And that will be their biggest challenge -- to run to ground this whole new challenge of mobility, of, you know, manufacturing processes.

ZAHN: Well, if these labs are so mobile, what are the chances that these inspectors, given the number of them on the ground in such a vast space, will be able to find them?

BUTLER: Well, that number will expand before Christmas. It will reach about 100. When we were there in the past, we had something like about 100 inspectors at any given time, and over the period of a year, we would use about 1,000 people. Sometimes it would go a little over 100.

Their chances, you know, it's hard to assess. Their chances are in some measure a bit better than the chance we had because they've got better equipment and they've got better surveillance from the sky -- satellite as well as U-2 aircraft.

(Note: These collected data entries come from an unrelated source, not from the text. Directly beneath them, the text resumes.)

Computed values

rock-salt ThN (Fm-3m), (100) surface, slab: large; the study of adsorption in HSE06+D4 (starting from r²SCAN's structures); energy change on oxygen adsorption using the HSE06 hybrid functional with Grimme's D4 dispersion -2.052 eV
CaMgS2 (R-3m); r²SCAN+rVV10; density ρ 2.66 g/cm^3; energy relative to competing phases 27 meV per atom; energy of cohesion 4.61 eV/atom
Sr(C3HO4N4)2·4H2O (C2/c); r²SCAN+rVV10; average volume per atom 10 Å^3/atom; vs measured: volume 10.32 Å³/atom (296 K, diffraction)
Fe6CoAl (R-3m), (12-32) surface; r2SCAN; surface formation energy 2.5 J/m²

Simulation summary

At the r²SCAN+rVV10 level, La8As3PS4 (space group #166) shows a real permittivity ε′ at 633 nm of 5.2 and an ε″(633 nm) of 1.1.
According to HSE06, CaCoAs2O7 (space group #14) has a largest sphere-integrated Co moment magnitude of 2.60 μB.
According to HSE06, CeAg2Sc2S6 (space group C2/m) has a calculated band-gap energy of 1.82 eV.
At the r2SCAN level, Mn3Se2S2 (space group P-1) shows a largest sphere-integrated spin magnetic moment of 4.09 μB.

compound; symmetry; case; method; minimum site-exchange energy of two unlike atoms [eV]
stannite Cu2CdSiTe4; I-42m, tetragonal; -; DFT-r2SCAN; 0.32
ordered Mg0.5Hg0.5Te; I-42d, tetragonal; elements: metals; r2SCAN+rVV10; -0.03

{"compound": "Mg2Hg2ZnTe5 (magnesium mercury zinc telluride)", "space_group": "R3m, no. 160", "method": "DFT (r2SCAN)", "remark": "without LO-TO splitting", "highest-frequency Γ mode without LO–TO splitting [cm⁻¹]": 273}
{"compound": "AlGa3Se2S2", "space_group": "Pm, no. 6", "method": "SCAN+rVV10", "conduction-band effective mass [m₀]": 0.32}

First-principles data

[r2SCANh] InGa3O6 (indium gallium oxide) in Cm, no. 8: total (electronic + ionic) dielectric constant = 10.5
[r2SCANh] CsSrSiO3(OH) in P21, no. 4: total (electronic + ionic) dielectric constant = 6.9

r²SCAN gives Al6HfTi (P4/mmm, #123) a mean Bader atomic volume of hafnium of 17.0 Å3, a mean Bader atomic volume of titanium of 12.3 Å3 and a mean Bader atomic volume of aluminum of 16.6 Å3.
DFT results

YHf2Ru3 [P4/mmm] by DFT (r2SCAN) → Y 4d orbital occupancy per atom 2.1, occupied Y 4d band centre relative to E_F -2.04 eV, Hf 5d orbital occupancy per atom 2.8, occupied Hf 5d band centre relative to E_F -2.58 eV, Ru 4d orbital occupancy per atom 7.4, occupied Ru 4d band centre relative to E_F -2.15 eV
Ca2Al2SnSi6O18(OH)2·2H2O [P21/c] by r2SCAN+SOC → valence-band spin splitting Δ_v 0.00 meV, coefficient α of the SOC-induced valence-band spin splitting 0.00 eV Å, conduction-band spin splitting 0.00 meV, k-linear conduction-band spin-splitting coefficient 0.00 eV Å
RhPt2Ga2 [P-3m1] by DFT (r2SCAN) → Rh 4d orbital occupancy per atom 8.4, occupied Rh 4d band centre relative to E_F -2.31 eV, Pt 5d orbital occupancy per atom 9.0, occupied Pt 5d band centre relative to E_F -3.52 eV, Ga 4s orbital occupancy per atom 1.1, occupied Ga 4s band centre relative to E_F -7.71 eV
C16H9F4IN4O [P-1] by r2SCAN+rVV10 → heat of formation -0.19 eV/atom
BiInSnBr6 [P-31c] by r2SCAN+rVV10 → density-of-states mass of conduction electrons 2.4 mₑ, effective density of states in the conduction band at 300 K 9.4e+19 cm⁻³, ΔE to next CB 0.00 eV, hole effective mass m_p* 0.50 mₑ, valence band DOS mass 0.49 mₑ, effective density of states in the valence band at 300 K 8.5e+18 cm⁻³
Bi2ZnO4 [C2/m] by hybrid DFT (HSE06) → calculated smallest direct gap 3.01 eV, calculated E_g (with SOC) 2.71 eV, calculated minimum vertical band gap in the presence of SOC 2.80 eV
Ta4Co2N [Fd-3m] by DFT (r2SCAN) → K_0 261 GPa
Y5NiIr4 [P4/mmm] by DFT (r2SCAN) → real dielectric function ε_1(633 nm) -7.2, imaginary part of the relative permittivity at 633 nm 10
C14H12Br2O6Zn [C2/c] by r2SCAN+rVV10 → abs(C_Q) for Br 547 MHz, position of the highest-frequency peak in the bromine NQR spectrum 274 MHz
Cs3Cd2Br2Cl5 [I4/mmm] by r2SCAN+rVV10 → hole effective mass in the ab plane 1.9 mₑ, c-axis hole effective mass 16 mₑ
Y2NiAuAl6 [P4mm] by DFT (r2SCAN) → imaginary part of the interband dielectric function at 3 eV 16, imaginary part of the interband dielectric function at 5 eV 7.5
Y6As2PS3 [C2/m] by DFT (r2SCAN) → CIE 1976 lightness 46, a* -9, b* -18, C* value in CIELAB color space 20
V2O4(OH) [C2/m] by r2SCAN+U → net magnetic moment μ 0.12 μ_B/atom
Ra3Hf2Se7 [I4/mmm] by r2SCAN+rVV10 → V_zz(Hf) -2.96 ×10²¹ V/m², quadrupole asymmetry parameter for hafnium 0.00, abs(C_Q) for Hf 241 MHz, position of the highest-frequency peak in the hafnium NQR spectrum 51.7 MHz
Rb2MnHCl6 [I4/mmm] by hybrid DFT (HSE06) → calculated smallest direct gap 2.54 eV
La2Pd2Cu15 [R-3m] by DFT (r2SCAN) → spectral width of the hyperbolic regime 0.00 eV, mean ε2 over 800–2500 nm (interband only, no Drude term) 55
CaSc2Se3 (space group P-3m1) was studied in r2SCAN, from the optical spectrum, where its intraband plasma energy ħω_p equals 3.04 eV.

First-principles data

DFT (PBEsol) gives radium strontium sulfide (RaSrS2) in R-3m an average volume per atom of 30 Å³/atom.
Simulation summary

With r²SCAN, we obtain for an ordered alloy with Be on 1 of 8 Ga sites in GaAs (F-43m) (neutral Ga7BeAs8 cell of symmetry F-43m, in shear on (111) along [11-2], other stresses relaxed) a Be-As bond length (most elongated bond of this type) under a shear strain of 38.5% of 2.454 Å, a Be-As bond length (most elongated bond of this type) under a shear strain of 42% of 2.484 Å and a Be-As bond length (most elongated bond of this type) under a shear strain of 45.5% of 2.513 Å.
formula  case  functional  remark  oxygen-17 quadrupolar coupling C_Q [MHz]
low-density a-InGaZnO4 model with ρ = 5.24 g·cm⁻³  O atom (bonded to 2 In, 1 Ga and 1 Zn; 3.29 Å from the defect) at an O vacancy holding one H (charge +1; as H on metal; the missing O was bonded to 1 In, 1 Ga and 1 Zn; nearest metals Zn at 1.9 Å, In at 2.2 Å, Zn at 2.7 Å, Ga at 2.9 Å and In at 3.2 Å)  HSE06 on r2SCAN geometries  such values missed their lab check; a learned potential made the glass  -2.85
Calculations on a (103)-oriented surface of tetragonal CdSbP (P41, #76) with r2SCAN (remark: may be polar) yield a surface energy of 0.44 J/m².
Calculations on a (100)-oriented surface of cubic CdIn5O8 (F-43m, #216) with r²SCAN+rVV10 yield a surface energy of 0.98 J/m².
With r2SCAN, we obtain for the (310) surface of In3SiS4 (I-43m) (remark: perhaps lowered by a distortion) a surface energy of 0.04 J/m².
With r²SCAN+U, we obtain for the (10-14) surface of PbBiFeTiO6 (R3) a surface energy of 0.89 J/m².
With r2SCAN, we obtain for a (0001)-oriented surface of trigonal Sc2Ge2SeS4 (P-3m1, #164) a surface energy of 0.03 J/m².
Calculations on a (103)-oriented surface of tetragonal BaGa2Al2 (I4/mmm, #139) with r2SCAN yield a surface energy of 0.76 J/m².
With r2SCAN, we obtain for a (2-11)-oriented surface of triclinic Cs2CdTiMo4O16 (P-1, #2) a surface energy of 0.33 J/m².
With r2SCAN, we obtain for a (230)-oriented surface of orthorhombic Zn4Te3S (Pmn21, #31) a surface energy of 0.30 J/m².
Calculations on a (10-14)-oriented surface of LiNbO3-type zinc metatitanate with r2SCAN yield a surface energy of 1.26 J/m².
With r²SCAN+rVV10, we obtain for the (120) surface of MgIn2SnN4 (Pmn21) a surface energy of 1.77 J/m².
Calculations on a (100)-oriented surface of tetragonal InNb2O6 (P42/mnm, #136) with r2SCAN yield a surface energy of 0.60 J/m².
With r2SCAN, we obtain for a (110)-oriented surface of tetragonal Ta2SiO6 (P42/mnm, #136) a surface energy of 1.43 J/m².
With r2SCAN, we obtain for a (01-12)-oriented surface of rhombohedral CaBiF6 (R-3, #148) a surface energy of 0.33 J/m².
With r2SCAN, we obtain for a (310)-oriented surface of cubic Sc3Ru4In (Im-3m, #229) a surface energy of 1.96 J/m².
Calculations on a (101)-oriented surface of monoclinic In5S7 (C2/m, #12) with r2SCAN yield a surface energy of 0.21 J/m².
Calculations on a (010)-oriented surface of orthorhombic CsSrAsSe4 (Pnma, #62) with r²SCAN+rVV10 yield a surface energy of 0.28 J/m².
Calculations on a (011)-oriented surface of orthorhombic CsRb8AuO (Cmcm, #63) with r2SCAN yield a surface energy of 0.09 J/m².
With r²SCAN+rVV10, we obtain for the (311) surface of Bi2SbAs (Fd-3m) a surface energy of 0.41 J/m².
Calculations on a (011)-oriented surface of orthorhombic phosphoric anhydride (Pnma, #62) with r2SCAN yield a surface energy of 0.41 J/m².
Calculations on a (210)-oriented surface of cubic Co9Al7 (Pm-3m, #221) with r2SCAN yield a surface energy of 2.60 J/m².
With r2SCAN, we obtain for a (3-1-21)-oriented surface of rhombohedral molybdic anhydride (R-3, #148) (remark: perhaps lowered by a distortion) a surface energy of 0.42 J/m².
With r2SCAN, we obtain for the (100) surface of Ta3Os (Pm-3n) a surface energy of 3.17 J/m².
Calculations on the (113) surface of Fe8NiPd3 (P4/mmm) with r2SCAN yield a surface energy of 1.93 J/m².
Calculations on a (101)-oriented surface of tetragonal Be2GeO4 (I-42m, #121) with r2SCAN yield a surface energy of 0.85 J/m².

DFT results

At the LDA level, caesium iodate (CsIO3) [R3m] shows a volume of 18.0 Å³ per atom. Measurements on CsIO3 (R3m) find a volume of 20.37 Å³/atom (296 K, diffraction). At the r2SCAN+SOC level, epsilon-Fe2N-type vanadium hemicarbide shows a volume of 10.8 Å³ per atom. In the lab, V2C (Pbcn) shows a volume of 10.99 Å³/atom (diffraction). At the r2SCAN+SOC level, the Mo-Rh-Pt compound Mo3Rh2Pt [P4/mmm] shows a volume of 14.7 Å³ per atom. According to LDA, the barium strontium oxide Ba2SrO3 [Immm] has a volume of 19.0 Å³ per atom. At the HISS level, bismuth orthotantalate (BiTaO4) [I41/a] shows a volume of 13.2 Å³ per atom. As measured, BiTaO4 (Pnna) has a volume of 13.72 Å³/atom (diffraction). At the MACE-MPA-0 (machine-learned potential) level, the strontium scandium niobium oxide Sr2ScNbO6 [C2/m] shows a volume of 13.6 Å³ per atom. According to GGA-PBEsol, CuGaSSe [I212121] has a volume of 19.8 Å³ per atom. According to BEEF-vdW, the Ba-Zn compound Ba2Zn3 [R-3m] has a volume of 35.0 Å³ per atom.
tetragonal Sc3TiNi4(1 0 3) in P4/mmm, No. 123, spin-restricted / r2SCAN / electron work function: 3.56 eV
SrFe4Si2P2 (P4/nmm)
functional: r2SCAN meta-GGA
formation energy: -0.53 eV per atom

Pt3Sb (Pm-3m)
functional: r2SCAN meta-GGA
formation energy: -0.09 eV per atom

SiP2N4S (Pc)
functional: r2SCAN+rVV10
formation energy: -0.63 eV per atom

CuFeYGe2 (P2_1/m), double counting: fixed, bands: r2scan, kelvin: 600
functional: r2SCAN+DMFT at 600 K with a fixed double counting
magnetic ions' share of the states at the poorer edge of the gap by DMFT, taken as 0 if there is no gap or a wide band sets it: 0.00 %

Ti3AlN5 (Cm)
functional: r2SCAN meta-GGA
formation energy: -1.56 eV per atom

Fe10Ni7O24 (C2/m)
functional: r2SCAN meta-GGA
formation energy: -1.46 eV per atom

Ag2ZnSnS3 (Pm)
functional: r2SCAN+rVV10
energy above competing phases: 43 meV/atom
cohesive energy: 3.42 eV/atom
states at Fermi level: 0.15 per eV per atom

V3SrSb4 (Fmmm)
functional: DFT (PBEsol)
bulk modulus: 72 GPa

LaPd2VO6 (P-1)
functional: r2SCAN meta-GGA
volume: 14.3 Å³ per atom

MnMgN2 (Pna2_1), without spin polarization
functional: r2SCAN meta-GGA
density: 4.00 g/cm³
cohesive energy: 4.12 eV/atom
states at Fermi level: 0.521 per eV per atom

WZrO5 (P2_1/c)
functional: r2SCAN meta-GGA
theoretical least direct gap: 3.94 eV

Ga6Se (R-3m)
functional: r2SCAN meta-GGA
net magnetic moment: 0.00 μB per atom

K4FeTe3 (C2/c)
functional: r2SCAN meta-GGA
remark: the magnetic order is undecided
net magnetic moment: 0.10 μB per atom

Zn3CuMg (P1)
functional: r2SCAN meta-GGA
volume: 14.6 Å³ per atom

In3SbS4 (Pnma)
functional: r2SCAN+rVV10
formation energy: -0.64 eV per atom

MgPtSn2 (Cmcm)
functional: r2SCAN meta-GGA
formation energy: -0.41 eV per atom

Be4CaBaP4 (Cmmm)
functional: r2SCAN meta-GGA
net magnetic moment: 0.00 μB per atom

Mn4Ir2PtGa (Imm2), (112) surface
functional: r2SCAN meta-GGA
surface energy: 1.85 J/m²

GaMgLaTe4 (I-4)
functional: r2SCAN meta-GGA
electronic permittivity by r2SCAN: 9.10

IrZrPtS5 (Pm)
functional: r2SCAN+rVV10
net magnetic moment: 0.00 μB per atom

Y2Rh3AuHg2 (P-4m2)
functional: r2SCAN+rVV10
density: 12.27 g/cm³
energy above competing phases: 46 meV/atom
cohesive energy: 4.49 eV/atom
states at Fermi level: 0.33 per eV per atom

PtV2Te3 (C2/m)
functional: r2SCAN+rVV10
volume: 25.0 Å³ per atom

TiNi2Te3 (P2_1/m)
functional: r2SCAN+rVV10
volume: 22.6 Å³ per atom

Mo2TaC2 (R-3m)
functional: r2SCAN meta-GGA
shear modulus: 113.3 GPa
Young's modulus: 302 GPa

Calculated properties

NbYO$_{4}$ (P2/c), Ca-on-Y substitution (Ca$_\text{Y}$), 1 in 4 by LDA+U (remark: doubtful: the moment doesn't fit the electron count, so bands are partly filled on this k-mesh) → net spin moment of the cell 0.881 μB, largest spin moment on one atom 0.065 μB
Compound & Symmetry & Case & Theory & Theoretical band gap [eV] \\
\hline
KH & Pm-3m & fixed RbH cell & TASK & 4.9 \\
Ga₄NP₂As & I-42m & - & DD-r²SCANH & 1.6 \\
ZrTiS₂Se₂ & P-3m1 & external pressure of 6 GPa & r²SCAN+D3(BJ) & 0.0 \\
ZnLiRbO₂ & I-4m2 & - & HSE & 3.9 \\
NiAs-type TiSe & - & (11-20)-plane biaxial strain: -2% & HSE & 0.0 \\
RbNaPtC2 & P3m1 & - & AM05 & 0.6 \\
B2AsP & Pmc21 & - & GGA-PBEsol & 0.7 \\
W₂ZrS₅Se & Cm & (001)-plane biaxial strain: +1.5% & GGA-PBEsol & 0.0 \\
ZrAg₃KSe₄ & P-43m & - & DD-r²SCANH & 2.7 \\
Pt₂HfSi₂ & I4/mmm & - & r²SCAN+rVV10 & 0.0 \\
TlCs₂PO₄ & Imm2 & - & GW (G0W0 from r²SCAN) & 5.6 \\
InHgSe & P-6m2 & - & r²SCAN & 0.4 \\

Simulation summary

L10 NiPd [P4/mmm, tetragonal] by phonons alone in PBEsol, with the spins held in order, at 300 K -> resistivity due to electron-phonon scattering at room temperature 2.86 μΩ cm, phonon-limited electron mean free path at room temperature 49.9 nm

chromium sesquisulfide (C2/m, No. 12) by r²SCAN+rVV10 → mean electron effective mass 0.48 m_e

HBO2 (Cc) by r2SCAN meta-GGA -> formation energy -1.96 eV atom⁻¹ [lab value: HBO2 (phase not stated): formation enthalpy -2.085 eV/atom (298 K)]
TiRu2Te (Fm-3m) by r2SCAN meta-GGA -> volume per atom 15.9 Å³/atom
AcAlS3 (Pnma) by r2SCAN meta-GGA -> bulk modulus B0 81 GPa
ZrNb13N (No. 123), spin-orbit: if heavy by anisotropic Eliashberg theory in r²SCAN -> superconducting transition temperature from anisotropic Eliashberg theory in r2SCAN, including any correction for spin-orbit coupling 16.5 K
TlCdAsSe3 (Pmn21) by r²SCAN+rVV10 -> formation energy -0.40 eV atom⁻¹
Be5Te4S (C2) by r²SCAN+rVV10 -> bulk modulus B0 67 GPa
V3Co20B6 (Fm-3m), double counting: fixed, bands: r2scan, kelvin: 600 by r²SCAN+DMFT at 600 K with a fixed double counting, paramagnetic, with an assumed rate for phonons -> ρ(T = 600 K) calculated within DMFT 94 μΩ·cm
PdAu3H (No. 129) by r2SCAN meta-GGA -> formation energy -0.04 eV atom⁻¹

First-principles data

## β-quartz-type FePO4
HSE06 results
optical dielectric constant: 2.78
refractive index n: 1.67
optical birefringence: 0.025
optical reflectivity at photon energies below E_g: 0.063
electronic polarizability: 8.57 Å³ per formula unit
expt.: FePO4 (heterosite, Pnma): refractive index 1.89 (at 589 nm, middle principal value, natural mineral, may contain Mn)

## MgZrRhAl (F-43m)
HSE06 results
optical dielectric constant: 19.3
refractive index n: 4.40
optical birefringence: 0.000
optical reflectivity at photon energies below E_g: 0.396
electronic polarizability: 13.6 Å³ per formula unit

## CaFeV(P2O7)2 (P1)
r²SCAN+U and HSE06 results
optical dielectric constant: 2.90
vibrational part of the static dielectric constant: 5.27
refractive index n: 1.70
optical birefringence: 0.062
optical reflectivity at photon energies below E_g: 0.067
electronic polarizability: 24.3 Å³ per formula unit

## Ca5V3O13 (P63/m)
r²SCAN and HSE06 results
optical dielectric constant: 3.23
vibrational part of the static dielectric constant: 6.82
refractive index n: 1.80
optical birefringence: 0.028
optical reflectivity at photon energies below E_g: 0.081
electronic polarizability: 29.5 Å³ per formula unit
DFT results

When an F atom (bonded to Ir of the surface; one of 2 alike) of reacted XeF2 (split into Xe (on Ir) and 2 × F (on Ir)) on Ir(111) with one fcc-bound O atom per four top-layer Ir atoms (2×2 periodicity) (coverage 0.98 per nm²) is calculated with r²SCAN on r²SCAN+rVV10 geometries (remark: other products may be lower), the Bader effective charge of fluorine in the ground state is -0.57 e, the final-state Bader charge of F, including the core-hole charge is 0.01 e and the core-hole-induced increase in the adsorbate's Bader electron count (overestimates CT) is 0.45.
We ran transition-state theory on ωB97M-V//r²SCAN+rVV10 with a CCSD(T) cluster correction on the etch step (*Si)2(*SiH)SiH + HBr(g) → (*Si)2(*SiH)SiBr + H2(g) (HBr replacing H) on Si(100)-(2×1), with one H on each dimer atom (1.18 nm² cell) (remark: r2SCAN+rVV10 missed its lab check on barriers) and found that its base-10 logarithm of the forward rate per unoccupied site in s⁻¹, from the gas at 1 Torr, 25 °C is -17.1, its base-10 logarithm of the forward rate per unoccupied site in s⁻¹, from the gas at 1 Torr, 250 °C is -8.4, its base-10 logarithm of the forward rate per unoccupied site in s⁻¹, from the gas at 1 Torr, 600 °C is -3.7, its log10 of the first-order rate constant in s⁻¹ for reaction of the adsorbed reactant at 25 °C is -10.5 and its log10 of the first-order rate constant in s⁻¹ for reaction of the adsorbed reactant at 250 °C is -0.7.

## InGaZnO4 with an amorphous structure, Zn atom (neighbours O at 1.91, 1.98 and 2.01 Å; H at 1.74 Å; nearest metal Ga at 2.91 Å; 1.74 Å from the defect) at an O vacancy holding two H (charge +2; as one H on metal and a hydroxyl; the missing O was bonded to 2 In, 1 Ga and 1 Zn; nearest metals In at 2.0 Å, Zn at 2.1 Å, Ga at 2.3 Å, In at 2.8 Å and Zn at 3.2 Å)
DFT-r2SCAN results
remark: such values missed their lab check; a learned potential made the glass; the sign means little, as η is near 1
quadrupole coupling C_Q of ⁶⁷Zn: -17.4 MHz
field-gradient asymmetry η: 0.92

DFT results

[HSE12] Ta₃SBr₇ [Cm, #8], +1.5% uniaxial strain parallel to [010]: absorption edge at α = 10 μm⁻¹ = 1.991 eV, reflectance R at λ = 589 nm = 25.41 %, real refractive index (589 nm) = 2.768, k at 589 nm = 0.804, real refractive index (193 nm) = 2.321, k at 193 nm = 0.774
[GFN1-xTB (tight binding)] B8 BeSe, at 2 GPa: volume = 14.8 Å^3/atom
[BLYP] intermetallic VRu₂Ga [P4₂/mmc, #131] (remark: doubtful): electronic DOS in a window of about ±0.4 eV centered on the Fermi energy = 0.513 states/eV per atom
[DFT (PBEsol)] zircon-type VBiO₄: hole effective mass (harmonic mean over directions) = 0.756 m_e
[r2SCAN meta-GGA] iron indium fluoride FeInF₆ [R3̄m, #166] (remark: not the ground state): formation energy = -2.33 eV per atom
[HSE06 hybrid DFT] intermetallic USn [P6₃/mmc, #194]: formation energy = -0.02 eV per atom
[r2SCAN+SOC] intermetallic Mn₂AlPt [P4/mmm, #123] (remark: not the ground state): calculated energy band gap = 0.00 eV
[HSE06 hybrid DFT] SrCaWO5 [P1]: volume = 16.3 Å^3/atom
[MACE-MPA-0 (machine-learned potential)] intermetallic HfTa₇ [P4/mmm, #123]: bulk modulus B = 174 GPa
[r2SCAN meta-GGA] Cs2AlGaC4O12 [P-1], -1% uniaxial strain along [100]: absorption edge at α = 10 μm⁻¹ = 5.891 eV, reflectance R at λ = 589 nm = 6.423 %, real refractive index (589 nm) = 1.679, k at 589 nm = 0.000, real refractive index (193 nm) = 2.002, k at 193 nm = 0.279
[HSE06 hybrid DFT] intermetallic Ir₃Co₄Ru [Cm, #8] (remark: doubtful: it includes the strain energy of another functional's geometry): formation energy = 0.10 eV per atom
[DFT (PBEsol)] intermetallic Y₃Mn₂In₃ [P6̄2m, #189]: formation energy = -0.17 eV per atom
[HSE06+D3(BJ)] NbNO₂F₆ [C2/m, #12]: calculated energy band gap = 5.96 eV
[r2SCAN meta-GGA] thallium iron tin telluride Tl₂FeSnTe₄ [I4̄2m, #121]: maximum site-projected spin moment = 3.391 Bohr magnetons
[PET-OMAD-S (machine-learned potential)] zirconium carbide Zr₆C [P3̄1m, #162]: G_Hill = 41.12 GPa, Hill-averaged Young's modulus = 107.3 GPa, C11 = 145.3 GPa, C12 = 64.70 GPa, C13 = 59.98 GPa, C33 = 168.7 GPa
[mBEEF] NaLi2AcBi2 [P-3m1], on the lattice of NaLi2AcSb2: calculated minimum vertical band gap = 0.906 eV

Computed values

Within r2SCAN+rVV10, a cobalt-for-indium substitution in indium antimonide is found to have a shortest Co–Sb separation, defect charge -1 of 2.56 angstrom and a displacement of Co from the lattice site in charge state -1 of 0.10 angstrom.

But on the other hand, they're facing a new challenge, which is this whole commitment by Iraq to not just putting things underground, as they did with us, but actually putting them on the back of trucks and moving them around.

They will rely greatly on surveillance from the sky to watch the movement of vehicles. But you know, Iraq is a big place, and it's got many, many vehicles.

I want to talk a moment, if I can, about what the [Iraqi] Foreign Minister [Naji Sabri] said about the declaration on weapons. I think quite frankly it was like from a Gilbert and Sullivan opera. It was just hilarious.

ZAHN: Hilarious or disturbing?

BUTLER: Well, it's both. But look, just bear this in mind. Two weeks ago, the Iraqis were saying, "We have no weapons of mass destruction." And I think you and I talked about the possibility that, logically speaking, that means that when they make their declaration, it would be a blank sheet of paper.

Now the foreign minister has written a critical letter saying that this resolution will require them to submit thousands of pages of documents. How does that reckon with their claim that they have no weapons of mass destruction? What are these thousands of pages of documents going to say?

Now I favor the thousand pages, by the way, because it's clear that they do have weapons of mass destruction, and the blank sheet of paper would have been ridiculous.

Now then he goes on to say, "If we make just one inaccuracy -- one inaccuracy -- and we're in trouble big time."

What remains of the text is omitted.